[Excerpted passage Boundary: Start]

Here are some examples of Imagen videos generated with the indicated written prompts below each.

An astronaut riding a horse. Flying through an intense battle between pirate ships in a stormy ocean.

A Panda Eating Bamboo On a Rock. View of a castle with fantastically high towers reaching into the clouds in a hilly forest at dawn.

The Imagen system generates a a 16-frame, three-frames-per-second video at 24-by-48-pixel resolution from the input text prompt. In a subsequent “cascade” of steps, it simulates additional frames at higher resolutions, finally producing a 128-frame, 24-frames-per-second video at 720p (1280×768) that is 5.3 seconds in length.

Imagen has some unique abilities, including creating works that are similar to those from famous painters such as Vincent van Gogh, rotating 3D objects without distorting their shape, and various animation styles.

Imagen is what is known as a “diffusion” model, and competitive activity in this area is growing rapidly. Apart form the aforementioned tool from Meta, other rivals include Phenaki and DreamFusion.

The model was trained on a combination of an internal dataset consisting of 14 million video-text pairs and 60 million image-text pairs, and the publicly available LAION-400M image-text dataset.

Caveat

Google warns in its research paper: “Imagen Video and its frozen T5-XXL text encoder were trained on problematic data… While our internal testing suggests much of explicit and violent content can be filtered out, there still exists social biases and stereotypes which are challenging to detect and filter.”

“We have decided not to release the Imagen Video model or its source code until these concerns are mitigated.”

[Excerpted passage Boundary: End]

**Your instructions**
According to the excerpt on Imagen video generation, how long in seconds is the video that the system finally produces?

[Information Boundary: Start]

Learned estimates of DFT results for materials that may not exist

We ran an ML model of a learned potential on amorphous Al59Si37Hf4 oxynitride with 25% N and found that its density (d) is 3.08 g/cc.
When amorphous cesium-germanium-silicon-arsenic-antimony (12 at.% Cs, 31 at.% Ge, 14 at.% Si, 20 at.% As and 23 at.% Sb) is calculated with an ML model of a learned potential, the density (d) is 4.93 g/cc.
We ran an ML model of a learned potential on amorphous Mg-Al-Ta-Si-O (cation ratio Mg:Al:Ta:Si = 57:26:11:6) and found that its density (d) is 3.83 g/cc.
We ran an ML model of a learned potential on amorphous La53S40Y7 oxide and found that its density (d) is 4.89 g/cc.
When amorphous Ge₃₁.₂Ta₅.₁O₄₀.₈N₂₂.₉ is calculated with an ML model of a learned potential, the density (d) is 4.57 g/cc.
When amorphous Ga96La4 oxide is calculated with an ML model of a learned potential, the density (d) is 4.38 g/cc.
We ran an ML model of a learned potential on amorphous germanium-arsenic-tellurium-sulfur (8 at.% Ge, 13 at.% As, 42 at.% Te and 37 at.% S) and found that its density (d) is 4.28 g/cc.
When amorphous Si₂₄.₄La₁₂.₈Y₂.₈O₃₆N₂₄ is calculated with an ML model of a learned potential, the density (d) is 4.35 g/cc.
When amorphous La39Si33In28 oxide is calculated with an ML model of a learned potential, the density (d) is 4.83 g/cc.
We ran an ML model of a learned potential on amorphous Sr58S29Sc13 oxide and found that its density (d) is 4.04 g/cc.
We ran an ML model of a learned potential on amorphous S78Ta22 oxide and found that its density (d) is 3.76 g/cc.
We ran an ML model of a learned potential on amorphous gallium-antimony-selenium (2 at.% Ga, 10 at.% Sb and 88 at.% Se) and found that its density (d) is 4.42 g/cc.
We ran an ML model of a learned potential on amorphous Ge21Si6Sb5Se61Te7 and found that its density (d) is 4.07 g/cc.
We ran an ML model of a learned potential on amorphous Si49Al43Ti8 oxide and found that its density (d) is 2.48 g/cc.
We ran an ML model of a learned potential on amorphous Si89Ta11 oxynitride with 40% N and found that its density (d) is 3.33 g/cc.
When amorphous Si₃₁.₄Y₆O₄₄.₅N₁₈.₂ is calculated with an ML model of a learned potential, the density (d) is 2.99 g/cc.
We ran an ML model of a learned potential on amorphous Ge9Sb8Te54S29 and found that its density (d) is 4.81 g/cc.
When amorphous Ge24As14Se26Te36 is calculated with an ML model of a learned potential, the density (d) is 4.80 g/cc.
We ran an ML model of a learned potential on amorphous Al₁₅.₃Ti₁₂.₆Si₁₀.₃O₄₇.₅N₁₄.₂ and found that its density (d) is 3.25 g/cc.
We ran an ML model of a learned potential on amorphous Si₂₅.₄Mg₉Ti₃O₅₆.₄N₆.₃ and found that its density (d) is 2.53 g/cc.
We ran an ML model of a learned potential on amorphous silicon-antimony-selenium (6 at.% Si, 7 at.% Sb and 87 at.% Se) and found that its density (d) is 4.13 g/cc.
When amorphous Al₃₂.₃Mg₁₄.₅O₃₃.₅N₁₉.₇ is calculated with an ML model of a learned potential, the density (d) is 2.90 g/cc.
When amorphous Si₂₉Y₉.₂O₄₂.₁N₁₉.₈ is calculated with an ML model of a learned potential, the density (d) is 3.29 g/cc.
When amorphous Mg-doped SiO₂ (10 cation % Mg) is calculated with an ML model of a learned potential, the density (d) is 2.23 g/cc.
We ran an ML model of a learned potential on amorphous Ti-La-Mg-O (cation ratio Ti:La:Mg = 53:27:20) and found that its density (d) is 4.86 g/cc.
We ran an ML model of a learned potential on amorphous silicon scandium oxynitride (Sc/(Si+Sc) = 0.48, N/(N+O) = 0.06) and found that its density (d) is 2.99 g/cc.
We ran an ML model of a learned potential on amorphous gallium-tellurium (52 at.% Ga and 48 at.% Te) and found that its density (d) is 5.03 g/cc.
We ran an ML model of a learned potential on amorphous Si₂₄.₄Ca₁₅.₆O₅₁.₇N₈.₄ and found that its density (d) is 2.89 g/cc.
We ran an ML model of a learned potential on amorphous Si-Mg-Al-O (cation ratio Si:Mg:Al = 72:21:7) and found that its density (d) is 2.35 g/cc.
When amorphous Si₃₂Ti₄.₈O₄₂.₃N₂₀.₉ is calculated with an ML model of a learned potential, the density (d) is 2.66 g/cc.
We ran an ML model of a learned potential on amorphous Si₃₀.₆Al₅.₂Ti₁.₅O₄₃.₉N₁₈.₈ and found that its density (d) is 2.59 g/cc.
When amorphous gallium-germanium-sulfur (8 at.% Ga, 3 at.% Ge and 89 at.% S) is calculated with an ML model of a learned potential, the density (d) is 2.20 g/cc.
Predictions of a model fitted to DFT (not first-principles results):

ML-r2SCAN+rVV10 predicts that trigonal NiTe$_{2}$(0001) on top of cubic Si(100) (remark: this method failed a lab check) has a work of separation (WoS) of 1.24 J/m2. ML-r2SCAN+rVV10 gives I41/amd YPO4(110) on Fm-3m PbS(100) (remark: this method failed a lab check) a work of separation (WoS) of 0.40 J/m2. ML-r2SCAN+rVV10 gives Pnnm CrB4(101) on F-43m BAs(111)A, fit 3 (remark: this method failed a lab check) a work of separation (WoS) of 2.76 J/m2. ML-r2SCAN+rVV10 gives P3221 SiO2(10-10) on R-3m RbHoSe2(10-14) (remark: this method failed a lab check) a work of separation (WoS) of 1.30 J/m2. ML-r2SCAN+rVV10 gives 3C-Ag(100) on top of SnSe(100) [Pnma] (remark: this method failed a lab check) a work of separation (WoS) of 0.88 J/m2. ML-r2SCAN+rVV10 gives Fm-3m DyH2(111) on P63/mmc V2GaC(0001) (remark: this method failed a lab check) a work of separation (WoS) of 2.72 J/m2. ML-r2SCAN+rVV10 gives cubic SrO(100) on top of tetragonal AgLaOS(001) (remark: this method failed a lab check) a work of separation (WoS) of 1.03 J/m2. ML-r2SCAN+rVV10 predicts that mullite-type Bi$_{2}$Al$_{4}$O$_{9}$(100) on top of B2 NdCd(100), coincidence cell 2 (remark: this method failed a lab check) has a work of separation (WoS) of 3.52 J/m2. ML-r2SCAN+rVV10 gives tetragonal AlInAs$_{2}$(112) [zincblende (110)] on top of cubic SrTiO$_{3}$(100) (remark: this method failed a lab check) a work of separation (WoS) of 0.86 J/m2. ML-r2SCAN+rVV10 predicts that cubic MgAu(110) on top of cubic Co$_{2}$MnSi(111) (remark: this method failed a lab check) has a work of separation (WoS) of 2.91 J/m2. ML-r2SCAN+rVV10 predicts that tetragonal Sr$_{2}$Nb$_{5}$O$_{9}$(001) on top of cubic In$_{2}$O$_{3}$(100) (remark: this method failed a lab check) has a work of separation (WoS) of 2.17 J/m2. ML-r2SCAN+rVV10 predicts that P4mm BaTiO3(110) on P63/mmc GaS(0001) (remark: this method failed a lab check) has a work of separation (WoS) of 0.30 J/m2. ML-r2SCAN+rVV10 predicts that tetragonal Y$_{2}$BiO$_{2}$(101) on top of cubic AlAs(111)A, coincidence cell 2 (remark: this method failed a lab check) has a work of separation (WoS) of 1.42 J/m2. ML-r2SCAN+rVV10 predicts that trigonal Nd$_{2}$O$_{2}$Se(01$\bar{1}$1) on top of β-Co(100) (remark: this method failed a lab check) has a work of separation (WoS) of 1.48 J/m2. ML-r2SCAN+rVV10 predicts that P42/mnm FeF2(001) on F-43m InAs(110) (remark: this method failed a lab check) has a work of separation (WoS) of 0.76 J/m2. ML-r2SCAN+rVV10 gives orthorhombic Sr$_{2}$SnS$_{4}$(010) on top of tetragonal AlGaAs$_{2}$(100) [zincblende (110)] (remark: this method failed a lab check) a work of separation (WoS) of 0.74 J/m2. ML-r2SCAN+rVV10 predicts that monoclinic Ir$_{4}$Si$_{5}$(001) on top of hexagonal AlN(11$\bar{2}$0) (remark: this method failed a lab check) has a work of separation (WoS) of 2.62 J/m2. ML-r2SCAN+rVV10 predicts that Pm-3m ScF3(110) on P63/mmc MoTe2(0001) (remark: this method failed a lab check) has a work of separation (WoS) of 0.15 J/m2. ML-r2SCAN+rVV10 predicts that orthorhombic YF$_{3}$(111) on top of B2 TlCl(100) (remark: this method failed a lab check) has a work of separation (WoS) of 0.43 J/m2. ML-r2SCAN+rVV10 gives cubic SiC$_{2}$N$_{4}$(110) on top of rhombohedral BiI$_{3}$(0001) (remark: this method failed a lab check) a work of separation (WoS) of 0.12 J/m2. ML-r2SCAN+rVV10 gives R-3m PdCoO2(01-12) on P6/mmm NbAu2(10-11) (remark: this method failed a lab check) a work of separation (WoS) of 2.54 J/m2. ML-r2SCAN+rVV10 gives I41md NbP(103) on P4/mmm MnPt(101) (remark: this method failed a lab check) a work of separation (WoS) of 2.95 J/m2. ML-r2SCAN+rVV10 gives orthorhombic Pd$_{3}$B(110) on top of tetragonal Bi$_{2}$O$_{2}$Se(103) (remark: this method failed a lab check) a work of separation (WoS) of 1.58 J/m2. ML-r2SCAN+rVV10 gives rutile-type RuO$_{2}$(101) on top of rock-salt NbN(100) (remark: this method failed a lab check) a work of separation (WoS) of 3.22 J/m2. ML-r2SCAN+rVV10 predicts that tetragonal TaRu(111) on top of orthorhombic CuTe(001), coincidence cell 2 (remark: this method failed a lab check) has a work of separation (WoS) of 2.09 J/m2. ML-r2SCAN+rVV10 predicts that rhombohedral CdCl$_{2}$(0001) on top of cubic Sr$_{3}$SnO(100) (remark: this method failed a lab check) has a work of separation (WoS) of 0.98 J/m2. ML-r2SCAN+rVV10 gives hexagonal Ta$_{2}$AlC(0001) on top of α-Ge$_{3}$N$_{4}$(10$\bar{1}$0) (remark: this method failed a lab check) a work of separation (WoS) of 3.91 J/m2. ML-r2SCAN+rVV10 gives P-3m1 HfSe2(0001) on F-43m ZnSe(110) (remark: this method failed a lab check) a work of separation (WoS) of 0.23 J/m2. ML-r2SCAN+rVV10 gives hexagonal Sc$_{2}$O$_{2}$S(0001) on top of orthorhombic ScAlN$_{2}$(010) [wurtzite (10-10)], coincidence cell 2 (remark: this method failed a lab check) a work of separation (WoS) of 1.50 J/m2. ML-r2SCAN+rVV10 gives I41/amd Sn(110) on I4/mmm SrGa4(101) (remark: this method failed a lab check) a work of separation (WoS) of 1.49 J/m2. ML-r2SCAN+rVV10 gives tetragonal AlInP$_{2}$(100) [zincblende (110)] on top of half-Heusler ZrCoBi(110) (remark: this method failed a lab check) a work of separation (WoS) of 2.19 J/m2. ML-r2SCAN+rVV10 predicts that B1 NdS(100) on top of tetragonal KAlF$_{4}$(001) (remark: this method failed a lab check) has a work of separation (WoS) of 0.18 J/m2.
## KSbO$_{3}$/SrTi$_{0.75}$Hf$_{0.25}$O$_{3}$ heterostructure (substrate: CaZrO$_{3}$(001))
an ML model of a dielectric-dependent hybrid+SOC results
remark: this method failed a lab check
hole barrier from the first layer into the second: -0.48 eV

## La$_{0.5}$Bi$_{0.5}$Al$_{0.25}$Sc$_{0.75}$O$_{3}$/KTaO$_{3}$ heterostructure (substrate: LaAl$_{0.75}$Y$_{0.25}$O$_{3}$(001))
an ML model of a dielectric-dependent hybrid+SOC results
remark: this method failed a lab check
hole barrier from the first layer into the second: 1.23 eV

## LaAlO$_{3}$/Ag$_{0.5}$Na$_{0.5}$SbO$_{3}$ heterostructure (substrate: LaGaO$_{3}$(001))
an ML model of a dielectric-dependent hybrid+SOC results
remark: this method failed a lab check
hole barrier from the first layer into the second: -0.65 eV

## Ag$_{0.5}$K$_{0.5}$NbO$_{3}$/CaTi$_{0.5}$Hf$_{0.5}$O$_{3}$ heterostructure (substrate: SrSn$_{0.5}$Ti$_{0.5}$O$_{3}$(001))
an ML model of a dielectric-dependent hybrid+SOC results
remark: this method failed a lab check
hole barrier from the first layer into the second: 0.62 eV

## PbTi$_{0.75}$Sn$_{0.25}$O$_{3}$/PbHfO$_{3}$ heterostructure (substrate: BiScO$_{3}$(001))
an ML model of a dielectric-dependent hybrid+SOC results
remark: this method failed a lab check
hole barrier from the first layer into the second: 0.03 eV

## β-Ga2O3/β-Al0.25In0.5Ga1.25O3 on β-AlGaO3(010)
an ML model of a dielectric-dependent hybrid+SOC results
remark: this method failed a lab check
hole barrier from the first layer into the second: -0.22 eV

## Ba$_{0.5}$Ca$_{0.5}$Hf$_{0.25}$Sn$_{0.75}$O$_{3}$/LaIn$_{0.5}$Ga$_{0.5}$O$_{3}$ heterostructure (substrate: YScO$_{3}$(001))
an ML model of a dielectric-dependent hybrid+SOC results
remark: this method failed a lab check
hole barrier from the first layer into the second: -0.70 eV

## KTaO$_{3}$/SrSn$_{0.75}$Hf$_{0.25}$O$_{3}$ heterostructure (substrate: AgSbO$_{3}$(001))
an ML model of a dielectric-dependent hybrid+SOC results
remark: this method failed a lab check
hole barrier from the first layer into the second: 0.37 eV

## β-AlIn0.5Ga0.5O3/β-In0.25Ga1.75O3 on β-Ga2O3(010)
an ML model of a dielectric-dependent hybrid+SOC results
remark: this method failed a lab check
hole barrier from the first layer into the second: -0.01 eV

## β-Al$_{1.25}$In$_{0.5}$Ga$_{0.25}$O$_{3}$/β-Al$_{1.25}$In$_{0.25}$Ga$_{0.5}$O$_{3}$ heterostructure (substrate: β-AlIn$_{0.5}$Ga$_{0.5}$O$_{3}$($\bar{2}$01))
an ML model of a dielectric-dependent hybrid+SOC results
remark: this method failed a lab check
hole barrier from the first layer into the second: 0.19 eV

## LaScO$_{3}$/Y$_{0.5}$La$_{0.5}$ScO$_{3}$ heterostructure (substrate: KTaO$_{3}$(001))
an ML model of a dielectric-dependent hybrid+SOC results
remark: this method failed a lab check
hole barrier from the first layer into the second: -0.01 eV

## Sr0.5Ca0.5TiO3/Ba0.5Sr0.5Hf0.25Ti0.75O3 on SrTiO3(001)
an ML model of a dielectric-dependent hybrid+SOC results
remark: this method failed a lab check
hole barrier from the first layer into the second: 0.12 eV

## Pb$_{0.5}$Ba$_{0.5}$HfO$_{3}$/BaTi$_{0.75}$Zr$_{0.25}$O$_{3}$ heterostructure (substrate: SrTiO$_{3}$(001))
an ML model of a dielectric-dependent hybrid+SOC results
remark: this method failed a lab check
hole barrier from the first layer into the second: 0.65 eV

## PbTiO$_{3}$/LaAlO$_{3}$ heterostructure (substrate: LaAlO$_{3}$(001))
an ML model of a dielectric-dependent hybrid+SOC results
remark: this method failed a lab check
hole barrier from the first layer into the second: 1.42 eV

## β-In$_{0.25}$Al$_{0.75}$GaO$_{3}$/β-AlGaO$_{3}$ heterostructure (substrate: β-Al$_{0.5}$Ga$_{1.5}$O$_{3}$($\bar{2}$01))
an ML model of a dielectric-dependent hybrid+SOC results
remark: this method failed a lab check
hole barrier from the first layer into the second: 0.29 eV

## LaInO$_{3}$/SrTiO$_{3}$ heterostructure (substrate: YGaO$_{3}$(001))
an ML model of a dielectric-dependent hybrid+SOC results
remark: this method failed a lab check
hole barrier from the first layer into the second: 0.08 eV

[Information Boundary: End]

**Exercise solution**
5.3 seconds